Alan Hayward (left) showed Sir Peter Crane around the garden
Visitor numbers have met targets throughout the summer, new attractions added and staff and volunteers report a new sense of optimism.
But trustees' chairman Alan Hayward said there was still a lot to do.
A recruitment drive is about to begin to bring new faces and ideas to the board of the Carmarthenshire garden.
On Monday the garden played host to Professor Sir Peter Crane, director of the Royal Botanic Gardens, Kew, and Yong Hong Hu, deputy director of the Shanghai Botanic Garden, China.
They were the latest in a series of visitors from gardens as far afield as the United Arab Emirates and Pakistan keen to learn from the experience of creating the first botanic garden in Britain for 200 years.
Mr Hayward admitted with hindsight some things could have been done differently, but pointed out that there was limited experience to draw on.
This time last year the future looked bleak with receivers on the verge of being called in.
It was not until mid-March a rescue package was finally put forward by the Welsh assembly and Carmarthenshire Council, ending uncertainty surrounding the £43m attraction.
The garden has set itself a target of attracting 130,000 people through the gates this year - and with more than 50,000 paying customers in July and August it is on course to achieve that.
The maize maze is one of the attractions that has been added
Mr Hayward said the plan was to increase numbers by about 5- 7 % a year.

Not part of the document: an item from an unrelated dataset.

# Learned estimates of DFT results for materials that may not exist (not simulated directly)

ML-r2SCAN+rVV10 predicts that amorphous Si85Y15 oxynitride with 49% N (remark: a learned potential made the glass) has a volumetric mass density of 3.18 g cm⁻³. ML-r2SCAN+rVV10 gives boron indium oxynitride glass (In/(B+In) = 0.42, N/(N+O) = 0.28) (remark: a learned potential made the glass) a volumetric mass density of 4.59 g cm⁻³. ML-r2SCAN+rVV10 predicts that Ge0.32Te0.32Se0.36 glass (remark: a learned potential made the glass) has a volumetric mass density of 4.80 g cm⁻³. ML-r2SCAN predicts that amorphous B88Si4P2Mg6 (remark: a learned potential made the glass) has a volumetric mass density of 4.19 g cm⁻³. ML-r2SCAN predicts that W0.61Hf0.39 glass (remark: a learned potential made the glass) has a volumetric mass density of 16.05 g cm⁻³. ML-r2SCAN+rVV10 predicts that Ti0.35La0.33Si0.32O1.835 glass (remark: a learned potential made the glass) has a volumetric mass density of 4.40 g cm⁻³. ML-r2SCAN+rVV10 predicts that Si0.12P0.33Te0.04Se0.51 glass (remark: a learned potential made the glass) has a volumetric mass density of 3.52 g cm⁻³. ML-r2SCAN+rVV10 predicts that amorphous Hf58Zn42 oxide (remark: a learned potential made the glass) has a volumetric mass density of 8.26 g cm⁻³. ML-r2SCAN+rVV10 predicts that Hf0.47Si0.3Al0.23O1.885 glass (remark: a learned potential made the glass) has a volumetric mass density of 5.96 g cm⁻³. ML-r2SCAN predicts that Fe0.55Y0.24B0.21 glass (remark: a learned potential made the glass) has a volumetric mass density of 5.95 g cm⁻³. ML-r2SCAN predicts that Zr0.82Cu0.18 glass (remark: a learned potential made the glass) has a volumetric mass density of 6.78 g cm⁻³. ML-r2SCAN+rVV10 gives As0.15B0.17Te0.68 glass (remark: a learned potential made the glass) a volumetric mass density of 5.15 g cm⁻³. ML-r2SCAN+rVV10 predicts that amorphous silicon calcium sodium lanthanum oxide (Ca/(Si+Ca+Na+La) = 0.09, Na/(Si+Ca+Na+La) = 0.08, La/(Si+Ca+Na+La) = 0.04) (remark: a learned potential made the glass) has a volumetric mass density of 2.55 g cm⁻³. ML-r2SCAN+rVV10 gives Zn0.58Sn0.3Zr0.12O1.42 glass (remark: a learned potential made the glass) a volumetric mass density of 6.00 g cm⁻³. ML-r2SCAN+rVV10 predicts that amorphous Al34Si33Ti23P10 oxide (remark: a learned potential made the glass) has a volumetric mass density of 2.77 g cm⁻³. ML-r2SCAN+rVV10 gives Ta0.93Ca0.07O2.4 glass (remark: a learned potential made the glass) a volumetric mass density of 7.32 g cm⁻³.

"The people are there and the they are interested," he said. "We have got to be realistic and set the targets at a level that can be achieved.
"We are competing for visitors with the government sponsored attractions like the Museum of Welsh Life at St Fagans where people can go in for free."

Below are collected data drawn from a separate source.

Estimates, from a fitted model

For each compound: ML-estimated formation enthalpy [eV atom⁻¹]; ML-estimated thermal conductivity λ [W/(m K)]; ML-estimated shear modulus [gigapascals]; ML-estimated volume modulus [GPa]; ML-estimated coefficient of linear thermal expansion [10⁻⁶/K]
Ag0.56Ge0.44: 0.08 20.4 24.0 81 19
Ca4NF5: -3.43 2.94 44.4 75 18
SmLa: -0.04 10.2 17.6 33.0 10
hexagonal B2La (No. 191): -0.55 30.6 103 127 7.3
BaRb6Pd3Br14: -1.52 0.68 6.7 13.0 41
Br3Sc2: -1.73 1.46 16.0 27.4 24
Dy5Yb3: -0.03 2.45 13.8 23.2 18
TmFe4Si8: -0.42 7.6 113 164 10
orthorhombic BrF (No. 63): -0.57 1.36 6.2 9.9 46
Rb2Lu3Br11: -2.12 0.76 7.2 14.4 28
Cs4K9Tb3Ge2F30: -3.36 0.80 14.6 32.4 27
KZnO2: -1.51 3.55 25.1 62 18
orthorhombic CeNiO3 (No. 62): -2.69 5.5 72 170 10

New attractions have been added, including a mini-farm, maize maze and children's play area to broaden its appeal as a family day out.
Mr Hayward said the focus of the garden was still on the botanic, but added: "If people come to see the goats and pigs then that's fine, as they will also see a hell of a lot of interesting plants.
"Hopefully children will remember the experience they have had and return in the future when they are older and have more of an interest in the plants."
To further broaden the appeal of the garden Mr Hayward said an advertising campaign was just about to start to try to double the board's six trustees.
He said they were looking for people across Wales from a variety of backgrounds who could bring experience and ideas, and hoped a few candidates would emerge from the army of over 200 volunteers who kept the garden running during the past year.
"Without them we simply would not have survived," he said.
"We are looking for people with experience who can add something to the operation of the gardens. We will read and consider every application so we can find a new group of people to take the garden on."
Prof Crane, who was making his first visit to the 500-acre site at Llanarthne, said he was sure the garden had a rosy future.
"It's amazing what has been achieved with a very small staff and budget," he said.
"It's very impressive and also has huge potential for the future.
"The true value will only come to be recognised in time."